Leftover turkey coconut curry

Turkey curry


  • 4 garlic cloves, peeled
  • 15 g. fresh ginger, peeled and chopped into a few chunks
  • half red chilli
  • 20 g. coriander stalks
  • 1 tbsp. coconut oil
  • 1 large onion, peeled and finely diced
  • 2 tsp. tumeric
  • 1 tsp. ground cumin
  • 1 tsp. ground coriander
  • 1 can coconut milk
  • 100 mL chicken stock
  • 2 limes (1 juiced, 1 to serve)
  • 500 g. leftover cooked roast turkey, skin removed, diced
  • 150 g. frozen peas, defrosted
  • 2 tbsp. coconut cream
  • 3 tbsp. coconut flakes, toasted in a dry pan, to serve
  • Salt and pepper
  • steamed rice and flatbreads, to serve


  1. Start by putting the garlic, ginger, coriander stalks and chilli in a food processor or blender and blitz to a rough paste.
  2. Heat the coconut oil in a large saucepan and fry the onion until golden.
  3. Add the paste to the pan together with the ground turmeric, cumin and coriander and cook for a few minutes until the spices are fragrant.
  4. Tip in the coconut milk; stock cube and water bring to a simmer.
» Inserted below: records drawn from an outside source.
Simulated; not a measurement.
{"formula": "LiSrAlF6", "space_group": "P-31c", "property": "lattice thermal conductivity", "of": {"temperature_K": 600}, "method": {"name": "the phonons' Boltzmann equation with three-phonon, four-phonon and isotope scattering, and wave-like tunnelling between branches, on forces from r²SCAN", "program": "The DFT code, phono3py 4.13 and FourPhonon 1.3, with our own scripts for the force constants", "known_error": "In our tests near 300 K, some in PBEsol, crystals that were too anharmonic for this method or had imaginary modes came out at 0.3 to 4 times the measured value."}, "notes": ["The crystal is taken as perfectly ordered, and any mixing of its elements on one kind of site, as in a solid solution, would usually lower the conductivity, and greatly if their masses differ widely.", "Wavevectors q are in the reciprocal axes of the conventional cell.", "The remaining notes are on the crystal's structure and ground state.", "The gap of a halide in r²SCAN is typically 25 to 35% too narrow, by our tests."], "caution": "Some of these results are doubtful; see the notes after them.", "structure": {"cell": {"a": 5.06, "c": 10.293}, "sites": [["Li", "2c", "1/3", "2/3", 0.25], ["Sr", "2b", 0, 0, 0], ["Al", "2d", "2/3", "1/3", 0.25], ["F", "12i", 0.029, 0.3862, 0.6491]], "relaxed_in": "r²SCAN", "starting_structure": "a calculated one from the Materials Project"}, "values": {"conductivity_W_per_m_K": null}, "ground_state": {"method": "r²SCAN", "program": "dft", "energy_above_hull_meV_per_atom": 0, "magnetic_order": "none"}, "notes_on_the_results": {"notes": ["The conductivity isn't settled, since at 600 K the calculated widths of its phonons are on average 13.8% of their frequencies, and we trust this perturbation theory only up to 8%. The fitted force constants give no imaginary phonon.", "The solution itself came to 1.50 W/(m K), as a mean over directions. That and the figures below may be far off, and count as no values. In our tests, crystals that were too anharmonic mostly came out at 0.4 to 0.9 times their measured conductivities, but CuI at 4 times. The force constants were fitted to the forces in 78 randomly displaced supercells, with Born charges found by perturbation theory with r²SCAN.", "By direction, the solution came to 1.49 W/(m K) in the plane of a and b, and 1.52 along c.", "The heat capacity is 3.08 MJ/(m³ K). In displacements as large as classical thermal motion's, the cubic forces are 24% of the harmonic ones. The strongest bonds set that figure, which says little of a loosely held atom. Over all the modes, most of which carry little heat, the phonons' widths are on average 13.8% of their frequencies. Four-phonon collisions make 22% of the scattering of those that carry the heat.", "Half of the heat is carried by phonons below 49 cm⁻¹, and nine tenths below 168, in a spectrum that reaches 709 and whose widest gap runs from 495 to 558. Half is carried by free paths of over 6.7 nm, in modes that hold 0.45% of the heat capacity. Half is carried by phonons that are faster than 3.4 km/s, and half by those that live longer than 1.8 ps. These medians follow whichever modes still carry the heat, so more scattering can raise them.", "By frequency, in steps of 50 cm⁻¹ from zero, the shares of the heat are 50, 31, 7, 3, 1, 0, 1, 0, 1 and 1%, with 5% above 500. By branch, counted from the lowest at each wavevector, the first 6 carry 20, 29, 21, 4, 5 and 2%, and the other 48 together 20%.", "These are the 8 modes with the largest shares of the heat on this mesh of 405 wavevectors, each with its number of equivalent wavevectors, its frequency, speed and lifetime, and their joint share: branch 2 at q = (1/9, 0, 1/5), ×12, 32 cm⁻¹, 4.2 km/s, 5.3 ps, 9.7%; branch 1 at q = (1/9, 0, 1/5), ×12, 29 cm⁻¹, 3.5 km/s, 6.3 ps, 8.0%; branch 3 at q = (1/9, 0, 0), ×6, 46 cm⁻¹, 5.3 km/s, 4.2 ps, 7.4%; branch 2 at q = (1/9, 0, 0), ×6, 35 cm⁻¹, 4.0 km/s, 6.1 ps, 6.2%; branch 3 at q = (1/9, 0, 1/5), ×12, 61 cm⁻¹, 5.2 km/s, 1.8 ps, 4.9%; branch 3 at q = (0, 0, 1/5), ×2, 35 cm⁻¹, 5.3 km/s, 7.9 ps, 3.6%; branch 2 at q = (1/9, 1/9, 0), ×6, 44 cm⁻¹, 3.5 km/s, 3.3 ps, 1.8%; branch 2 at q = (1/9, 0, 2/5), ×12, 54 cm⁻¹, 3.2 km/s, 2.0 ps, 1.7%. The modes nearest Γ also stand for the longer waves that the mesh misses, so their shares, and those of the lowest frequencies, depend on the mesh. The four-phonon rates are sampled at random, so the lifetime and share of a mode that is scattered mostly that way can be far off.", "It would be 17% higher without four-phonon scattering, the same with one isotope of each element, and the same by relaxation times. Tunnelling between modes gives 45% of it, or 0.67 W/(m K), which is left out of the shares of the heat above. Our own correction for the longest sound waves, which phono3py's mesh samples poorly, gives 9% of the conductivity. In grains of 100 nm, whose walls scatter every phonon, it is 1.40 W/(m K), or 93% as much. That includes 0.67 W/(m K) of tunnelling, which was calculated again with the walls' scattering added to the modes' widths. Of the heat in those grains, tunnelling aside, half is carried below 55 cm⁻¹ and nine tenths below 185, and the lowest three branches carry 66%. Tunnelling isn't calculated again for the mean values without four-phonon scattering and with one isotope of each element, but is held at 0.67 W/(m K).", "By the fitted force constants, the lowest optical mode at Γ is 83 cm⁻¹, moving the atoms mostly perpendicular to c, with 83% of its kinetic energy on F and 14% on Al; and the lowest mode of the waves that double the cell, at M, is 24 cm⁻¹, moving the atoms mostly perpendicular to c, with 49% of its kinetic energy on F and 44% on Sr. Under 40 cm⁻¹ the fit can be off by tens of cm⁻¹, and can hide a weak instability. A mode can be low because its atoms are heavy, so these shares needn't show which atom is held most loosely.", "At 600 K its phonons are strongly damped. Heat then also shifts their frequencies, which is left out, and can change the value by a third or more.", "A separate calculation of its harmonic spectrum, by frozen waves, found no imaginary mode at its own wavevectors.", "The remaining notes are on the crystal's structure and ground state.", "The crystal's relaxation began in space group P2_1/c with 36 atoms in the primitive cell, and ended within 0.03 Å of the higher symmetry of space group P-31c."]}, "run_times": {"this_property": ["Drawing of randomly displaced supercells: 2 s on 4 vCPUs (AMD EPYC).", "r²SCAN single point, 76 runs: from 5 s (72 atoms, 6 k-points) to 18 s (90 atoms, 6 k-points) on 16 vCPUs, summing to 12 min.", "r²SCAN single point, 6 runs (54 atoms, 6 k-points): 23 to 34 s each on 4 vCPUs (Intel Xeon), summing to 3.0 min.", "r²SCAN DFPT permittivity and Born charges with their ground state (18 atoms, 48 k-points, further k-points of its own for the field's response): 11 s on 16 vCPUs (AMD EPYC).", "phono3py and FourPhonon, phonon Boltzmann transport with three-phonon scattering and randomly sampled four-phonon processes, after a fit of force constants to given forces (18 atoms, 405 three-phonon q-points): 4.0 min on 16 vCPUs (AMD EPYC).", "Together these used 4.6 vCPU-hours."]}}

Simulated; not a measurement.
{"formula": "Na2MnUSe4", "space_group": "P2/m", "property": "effective masses", "method": {"name": "r²SCAN without spin–orbit coupling or phonons, as the bare bands' conductivity masses, averaged over each edge's carriers at 300 K", "program": "The DFT code and BoltzTraP2 26.3.1"}, "notes": ["A carrier's mass is the harmonic mean over directions.", "The distance to the next band is the least at one k-point, among the states within 0.1 eV of the edge.", "A density-of-states mass is that of one band with both spins which would hold as many carriers.", "The moments are held in their order, which a real crystal may have lost at 300 K. Another order, even of nearly the same energy, can halve or double a heavy mass.", "Values are capped at 50 mₑ. A heavier mass is only rough, and the interpolation's noise can make it far too light.", "In reality an actinide's 5f bands are much changed by spin–orbit coupling and by correlation, which are left out, so the figures for any edge that is made of them are only a rough guide.", "Coordinates of k are in the reciprocal axes of the conventional cell.", "The remaining notes are on the crystal's structure and ground state.", "A partly filled 5f shell has several states in r²SCAN, and a calculation can end in one that is up to 0.1 eV per atom above the lowest, with another gap and another ranking of the magnetic orders.", "The ground state's moments on uranium are the spins alone, without the orbital moments that spin–orbit coupling brings. The real moments on uranium, and their order, may be quite different, or they may vanish.", "r²SCAN puts the filled 5f levels of uranium too high and the empty ones too low, so the real gap may be much wider than r²SCAN's.", "r²SCAN can choose the wrong magnetic order, or give one to a crystal that really has none."], "caution": "Some of these results are doubtful; see the notes after them.", "structure": {"cell": {"a": 6.898, "b": 4.11, "c": 7.308, "beta": 108.69}, "sites": [["Na", "1a", 0, 0, 0], ["Na", "1e", 0.5, 0.5, 0], ["Mn", "1f", 0, 0.5, 0.5], ["U", "1g", 0.5, 0, 0.5], ["Se", "2m", 0.2338, 0, 0.7184], ["Se", "2n", 0.2493, 0.5, 0.2669]], "relaxed_in": "r²SCAN", "starting_structure": "a calculated one from the Alexandria database"}, "values": {"electron_mass_mₑ": 4.1, "electron_masses_by_direction_mₑ": {"along b": 2.7, "along a": 2.9, "normal to the ab plane": "over 50"}, "electron_density_of_states_mass_mₑ": 3.3, "effective_density_of_conduction_states_at_300_K_per_cm3": 1.5e+20, "conduction_bottom_at": "zone-boundary point k = (0, 0.5, 0.5)", "distance_to_the_next_conduction_band_of_its_spin_eV": 0.2, "distance_to_the_conduction_bottom_of_the_other_spin_eV": 0.79, "hole_mass_mₑ": 1.9, "hole_masses_by_direction_mₑ": {"along b": 0.64, "at 5° from [101]": "over 50", "at 8° from [10−1]": "over 50"}, "hole_density_of_states_mass_mₑ": 4.9, "effective_density_of_valence_states_at_300_K_per_cm3": 2.8e+20, "valence_top_at": "zone-boundary point k = (0.5, 0, 0)", "distance_to_the_next_valence_band_of_its_spin_eV": 0.31, "distance_to_the_valence_top_of_the_other_spin_eV": 1.22}, "ground_state": {"method": "r²SCAN", "program": "dft", "energy_above_hull_meV_per_atom": 28, "magnetic_order": "ferromagnetic"}, "notes_on_the_results": {"notes": ["Electrons, whose edge lies at the zone-boundary point k = (0, 0.5, 0.5): 2.69 mₑ along b, 2.94 along a and 78 normal to the ab plane, with a harmonic mean of 4.14. Their density-of-states mass, that of one band with both spins which would hold as many carriers as all their valleys do, is 3.31 mₑ. At the edge's own wavevector, the next band of its spin lies 0.44 eV higher. Among the states within 0.1 eV of the edge, that vertical distance falls to about 0.20 eV. The other spin's edge lies about 0.79 eV higher.", "Holes, whose edge lies at the zone-boundary point k = (0.5, 0, 0): 0.64 mₑ along b, 120 at 5° from [101] and 330 at 8° from [10−1], with a harmonic mean of 1.90. Their density-of-states mass, that of one band with both spins which would hold as many carriers as all their valleys do, is 4.94 mₑ. At the edge's own wavevector, the next band of its spin lies 0.47 eV lower. Among the states within 0.1 eV of the edge, that vertical distance falls to about 0.31 eV. The other spin's edge lies about 1.22 eV lower.", "HSE06 puts the valence top near k = (0.33, 0.2, 0.33), so the holes' masses may differ from these.", "The gap of these bands, 0.51 eV, is well under HSE06's, 2.01, so their edges may be other states than the real ones, or have other shapes.", "The real crystal may be a metal, without these band edges."], "on_the_method": {"known_error": "We have no test on magnets or on bands as narrow as its electrons', whose masses depend strongly on the functional, and whose real carriers often hop as small polarons."}}, "run_times": {"this_property": ["r²SCAN single point with band energies, 6 runs (8 atoms, 256 k-points, spin-polarised): from 21 s (bands at 1 k-point) to 49 s (bands at 320 k-points) on 16 vCPUs (Intel Xeon), summing to 3.7 min.", "BoltzTraP2, band interpolation and Boltzmann transport (8 atoms, 6 bands, 587 irreducible k-points): 7 s on 4 vCPUs (Intel Xeon).", "Together these used 60 vCPU-minutes."]}}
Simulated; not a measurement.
{"formula": "Sc2PtGa8", "space_group": "P4/mmm", "property": "optical response and colour of a metal", "method": {"name": "r²SCAN", "program": "dft", "known_error": "In our tests on 21 metals, its reflectance near 633 nm missed the measured one by 4 percentage points in the median, but by 19 to 28 in copper, TiN and AuAl₂, and in an earlier test by 38 in VN."}, "notes": ["The spectrum is that of independent particles, without local fields or spin–orbit coupling. The free electrons' damping isn't calculated, but taken as 0.1 eV. The transitions between bands are smeared by 0.1 eV, and their lifetimes, which would smooth peaks and dips, are left out.", "A reflectance is a flat surface's at normal incidence, and the colour is that of its mirror reflection in daylight. They and ε are means over polarisations. The film is free-standing and has that mean ε, and the sunlight is AM1.5G. The sphere is far smaller than the wavelength, and a value for a range is a mean over photon energy.", "The lowest plasmon is taken as the first energy at which ε₁ rises through zero with an ε₂ under 2, or under 5 if that zero is sharp. The strongest peak of energy loss can lie far higher. Over 8 eV ε₁ often grazes zero, so the plasmon can be many eV wide, and another zero could have counted. Its energy hasn't been tested against measurement."], "values": {"unscreened_plasma_energy_of_free_electrons_eV": 5.42, "least_unscreened_plasma_energy_over_polarisations_eV": 3.81, "polarisation_of_plasmon_and_onset": "across c", "lowest_plasmon_eV": 14.64, "interband_onset_eV": null, "reflectance_percent": {"450 nm": 62, "550 nm": 63, "633 nm": 62, "650 nm": 62}, "permittivity_at_633_nm": {"ε1": -4.5, "ε2": 28}, "interband_ε2": {"0.5 eV": 53, "0.75 eV": 42, "1 eV": 33, "1.25 eV": 36, "1.5 eV": 30, "2 eV": 27, "3 eV": 16, "5 eV": 8.0}, "plasmonic_quality_−ε1/ε2_at_633_nm": 0.16, "colour_CIELAB": {"L*": 83, "a*": 0, "b*": 0, "C*": 0}, "sunlight_absorbed_by_an_opaque_piece_percent": 34, "daylight_through_a_10_nm_film_percent": 16, "width_of_hyperbolic_range_eV": 0.0, "absorption_of_a_small_sphere_in_water_um2_per_um3": {"400 to 700 nm": 12, "700 to 1350 nm": 4.2}, "mean_interband_ε2_from_800_to_2500_nm": 37}, "structure": {"cell": {"a": 4.199, "c": 10.705}, "sites": [["Sc", "2g", 0, 0, 0.3158], ["Pt", "1a", 0, 0, 0], ["Ga", "2e", 0, 0.5, 0.5], ["Ga", "2h", 0.5, 0.5, 0.309], ["Ga", "4i", 0, 0.5, 0.1338]], "relaxed_in": "r²SCAN", "starting_structure": "a calculated one from the Alexandria database"}, "ground_state": {"method": "r²SCAN", "program": "dft", "energy_above_hull_meV_per_atom": 18, "magnetic_order": "none"}, "notes_on_the_results": {"notes": ["The free electrons' plasma energy is 5.42 eV (6.1 across c and 3.8 along c). The plasmon is given for light polarised across c, where the crystal conducts best. With the transitions between bands, the lowest plasmon lies at 14.64 eV, where that polarisation's ε₁ rises through zero and ε₂, with the free electrons' part, is 0.36.", "For light polarised across c, the ε₂ of the transitions between bands is already over 1 at 0.3 eV, the lowest energy that is looked at, so no onset is given. A clear window, in which it stays under 1 just above the plasmon, is looked for only where the plasmon lies under 5 eV.", "At 633 nm, depending on the polarisation, it reflects 63% across c and 60% along c, a contrast of 3 points.", "The absorption of a small sphere of it in water has no strong, clear peak between 0.5 and 5 eV, but rises to 61 μm² per μm³ by 5 eV. The sphere's plasmon needs ε₁ near −3.5 and a small ε₂.", "From 0.90 eV to 1.32 eV, ε₁ is negative for one polarisation and positive for another, and that is the widest of several such stretches. But to count as hyperbolic it has to be larger in size than ε₂ in both, and no such range is 0.05 eV wide. Within that stretch it comes nearest at 1.08 eV, where ε is −17 + 33i across c and 10 + 46i along c."]}, "run_times": {"this_property": ["r²SCAN single point with independent-particle optics (11 atoms, 324 k-points, 162-point k-mesh for the optics, 146 bands, k·p interpolation between the k-points): 98 s on 4 vCPUs (AMD EPYC)."]}}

Cook for 10 minutes until the sauce has reduced and thickened slightly.
  5. Add the cooked turkey, and cook for a further 10 minutes or until the turkey is piping hot.
  6. Stir in the coconut cream and the juice of one lime. Add the peas, and cook for a final minute to heat through. If the sauce needs thickening at all, you can use a little cornflour mixed with water.
  7. Transfer the curry to a large serving dish, and scatter with the toasted coconut flakes, chilli and chopped coriander. Serve with the extra lime wedges and flatbreads or rice.
Nutrition information per serving (not including rice)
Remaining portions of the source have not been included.